The Indian Rupee appreciated by 0.1 percent yesterday owing to month end dollar demand from exporters and importers mainly oil refiners amidst lower greenback overseas thereby affecting the rupee value against the dollar.
Domestic markets i.e. Sensex and Nifty ended on a negative note yesterday as investors avoided risky bets amid expiry of futures and options contracts for the month of January. There has been a sharp selloff by FIIs thereby bringing the markets close to a bear hug as the fear of a global deflation is driving away foreign investors.
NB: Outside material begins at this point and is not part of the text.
When BaEu4Ca (No. 123) is calculated with r²SCAN, the net magnetization is 5.35 μ_B/atom.
When A15 Fe (+2.4% biaxial strain parallel to (001)) is calculated with PBEsol, the net magnetization is 2.10 μ_B/atom. As measured, unstrained Fe (Im-3m) has a saturation moment per atom of 2.2 μB (bulk).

For the month of January 2016, FII outflows in equities totaled at Rs. 10743.48 crores ($1591.16 million) as on 28th January, 2016. Year to date basis, net capital outflows stood at Rs. 10743.48 crores ($1237.88 million) as on 28th January, 2016.
The currency made an intra-day low of 68.25 and closed at 68.04 on Thursday.
From the intra-day perspective, Rupee is likely to trade positive owing to the weakness seen in the US Dollar Index that will provide support to the currency. However, month end dollar demand from importers and banks will keep the Indian Rupee a bit pressurized.
Euro rose by 0.4 percent yesterday owing to the robust release of Spanish unemployment and German CPI data from the Euro-zone that infused optimism in the market in turn acting as a positive factor for the shared currency.
Also, weakness in the DX after the release of the FOMC statement acted as a positive factor. Hint of optimism in the global markets after renewal in oil prices provided support to the currency.
The currency made an intra-day high of 1.0967 and closed at 1.0937 on Thursday.
Euro is expected to trade sideways as markets remain cautious ahead of important economic data releases from the nation that will keep the currency a bit pressurized. However, weakness in the DX will provide some support to the slag currency.
Sterling Pound traded higher by 0.90 percent yesterday owing to the robust release of GDP data from the nation. The data indicated that UK’s economy had picked up pace at the end of 2015 but GDP growth for the year as a whole was down. Moreover, weakness in the US Dollar Index after the disappointing release of economic data from the US acted as a positive factor for Cable.
In spite of a sizable 33 percent of investment from China last year reports are that yet more money is needed to actually complete the construction of the Hinkley Point C nuclear power plant in the UK. This restricted sharp gains of the currency as sentiments were dented.
The currency made an intra-day low of 1.4407 and closed at 1.4357 on Thursday.
Sterling Pound is expected to trade positive as markets will discount the robust release of Prelim GDP data from the nation. Also, recent weakness in the US Dollar Index will provide further support.
The Japanese Yen depreciated by 0.13 percent yesterday renewal in the crude oil prices spurred risk appetite, thereby reducing the demand for the safe haven Yen. However, weakness in the US Dollar Index cushioned fall.
Moreover, disappointing release of retail sales data from the nation which fell more than expected will keep the policymakers under pressure to do more to revive a fragile economy.
The currency made an intra-day low of 118.99 and closed at 118.81 on Thursday.
Japanese Yen is expected to trade negative as disappointing release of CPI and household spending data from the nation will keep the currency pressurized. However, recent revival in the oil prices along with weakness in the DX will stem the demand for safe-haven Yen.